In all unilateral terminations of employment by the employer he must give reasons for the termination. This is a requirement under section 57(1) of the Employment Act. If an employer fails to comply with this requirement the termination is unfair.

The burden of proving that there was a reason for dismissal is on the employer. The Court must then determine whether the reason was valid. This requirement is fundamental in fair labour practices. It was held in Earl v. Slater & Wheeler (Airlyne) Ltd. [1973]1 WLR 51 at 55 that:

“It is for the employer to show what was the principal or only reason for dismissal…. and that it was a potentially valid reason…. If the employer fails to discharge this burden, the tribunal must find that the dismissal was unfair.”

In our own legislation governing employment the law in section 61(1) of the Employment Act provides that:

“In any claim or complaint arising out of the dismissal of an employee, it shall be for the employer to provide the reason for dismissal and if the employer fails to do so, there shall be a conclusive presumption that the dismissal was unfair.”

In the instant case it was heard that the applicant was Warehouse Supervisor at the material time. He was asked to load certain bags of tea. The applicant as supervisor noticed a shortage, however he did not know how the shortage had come about. He alleged that he was not in charge of this particular Warehouse therefore any shortage was not his responsibility. The respondent averred that as Warehouse Supervisor, the applicant was responsible for any tea that was loaded under his supervision. The shortage was therefore attributed to him. The applicant was therefore responsible for the shortage through negligence. The court finds that there was valid reason for which the respondent could take disciplinary action. However before any disciplinary action could be taken the applicant was entitled to a hearing, normally termed as procedural justice.


An employer having a valid reason for which they could dismiss an employee would not act fairly by dismissing without conducting an inquiry aimed at giving the employee an opportunity to explain his case and defend himself, see Polkey A E Dayton Services Ltd [1987] 3 All ER 974.

In this case the applicant was invited to explain what had happened. He asserted that he was not responsible for any shortages that were uncovered in this particular warehouse because he was not responsible for the warehouse. However the respondent was able to demonstrate that being in charge of loading in that warehouse, the applicant was responsible for the shortage.
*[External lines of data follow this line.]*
First-principles data

[GGA-PBEsol] CaBrCl in P2/m, monoclinic, -2.4% biaxial strain parallel to (001): electron effective mass = 0.69 m₀
[PET-OMat-S (machine-learned potential)] Ga3As2Sb in C2221, orthorhombic: V/N = 26 A^3/atom
[EAM (force field)] FeAg3 in Pm-3m, cubic (remark: not the ground state; without LO-TO splitting): highest Γ-point phonon frequency = 205 cm-1
[r2SCAN meta-GGA] Ga3AlP3As in Cm, +2% biaxial strain in the (001) plane (remark: doubtful): electron effective mass = 0.24 m₀
[PET-OMAD-S (machine-learned potential)] C11b HfPd2, +2.4% biaxial strain parallel to (001) (remark: without LO-TO splitting): highest Γ-point phonon frequency = 191 cm-1
[GGA-PBE] WMo6 in R-3, rhombohedral, -3% biaxial strain parallel to (0001): mean density of states in a window of roughly ±0.2 eV centred on EF = 0.595 states/eV per atom
[MACE-MPA-0 (machine-learned potential)] Y2GeSiO7 in Cm, monoclinic, -1.5% [001] uniaxial strain: E_strained − E_unstrained = 1.023 meV/atom, σ (uniaxial, tension positive) = -1.548 GPa
[PBE+U] MnBPO5 in P3121, trigonal: cell length a = 6.423 Å, c lattice constant = 6.886 Å
[SevenNet-0 (machine-learned potential)] LaYSc2O6 in R32, rhombohedral: min. optical phonon freq. at Γ (imag. as negative) = -153.5 cm-1
[DFT-LDA] NaAsTe2 in P4/mbm, tetragonal: mean density of states in a window of roughly ±0.2 eV centred on EF = 0.777 states/eV per atom
[GGA-PBEsol] ScAlN2 in C2/m: crystal density = 4.231 g cm⁻³, mean NN distance = 2.047 Å, cell length a = 10.05 Å, length of lattice vector b = 3.048 Å, c lattice constant = 8.467 Å, β angle of the conventional unit cell = 114.8 degrees
[PBEsol+D3] InGaAl2N4 in P3m1, trigonal: electron effective mass = 0.20 m₀
[GGA-PBEsol] LaCaAlTiO6 in F-43m, cubic: V/N = 11 A^3/atom
[rev-vdW-DF2] Ti2SiTe6 in C2/m, -2% biaxial strain in the (001) plane: V/N = 27 A^3/atom
[vdW-DF-cx] ordered TiCl1.5I1.5 in Pm, monoclinic, uniaxial [010] strain of +2.25%, laterally clamped: magnetic moment per atom = 0.0 μB/atom
[HSE06 hybrid DFT] BiAsSeTe2 in R3m, on the lattice of BiSbSeTe2: calculated band gap Eg = 0.3 eV
[GGA-PBEsol] La2TiNiO6 in P4/mmm, tetragonal: mean density of states in a window of roughly ±0.2 eV centred on EF = 0.182 states/eV per atom, degree of spin polarisation around EF = 5.61 %
[GGA-PBEsol] rock-salt ZrN in Fm-3m: cell length a = 4.544 Å, crystal density = 7.449 g cm⁻³, mean NN distance = 2.272 Å [lab value: a = 4.56 Å (cubic, 298 K), density = 7.3 g/cm³ (cubic, 293 K)]
[GGA-PBE] Hg6TeS2Se3 in Cm, monoclinic: mean density of states in a window of roughly ±0.4 eV centred on EF = 0.072 states/eV per atom
[PET-OMAD-S (machine-learned potential)] NiAs-type NiBi, -2% [0001] uniaxial strain: V/N = 19 A^3/atom
[HSEsol] rock-salt YN in Fm-3m, cubic: calculated min. direct gap = 1.532 eV [lab value: smallest direct gap = 1.45 eV (powder, optical absorption edge)]
[GGA-PBEsol] InSn in Pm-3m: mean density of states in a window of roughly ±0.2 eV centred on EF = 0.511 states/eV per atom, average Fermi velocity = 13.34 10⁵ m/s, relative energy E_rel (reference: C222 structure) = -6.74 meV/atom
[GGA-PBEsol] NiAs-type CrSb, non-spin-polarized: mean density of states in a window of roughly ±0.4 eV centred on EF = 1.229 states/eV per atom
[mBJ] InSc5GaN7 in Cm, monoclinic: directionally averaged hole effective mass (harmonic mean) = 0.897 m₀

DFT results

With rVV10, we obtain for Zr3S2Se4 in P3m1, #156 (remark: without LO-TO splitting) an ω_max(Γ) of 304 cm⁻¹.
Calculations on cubic Cs2NaAlF6 in Fm-3m (-2% biaxial strain in the (001) plane) with DFT-PBEsol (remark: without LO-TO splitting) yield an ω_max(Γ) of 529 cm⁻¹.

It was the Court’s view that the respondent had established that the reason for dismissal was valid and that they had afforded the applicant the opportunity to be heard, through an oral hearing between the applicant and management, see Khoswe V National Bank of Malawi [civil Cause No. 718/ 2002 (unreported)].

Gross negligence of duties is serious industrial misconduct especially where it leads to loss of company resources or brings the company’s reputation into disrepute among its valuable clients, see generally, Bandawe V ADMARC [Matter No. 100/2000 (unreported)] and Kambewa V Malawi Distilleries Ltd [Matter No. 81/2003 (unreported)].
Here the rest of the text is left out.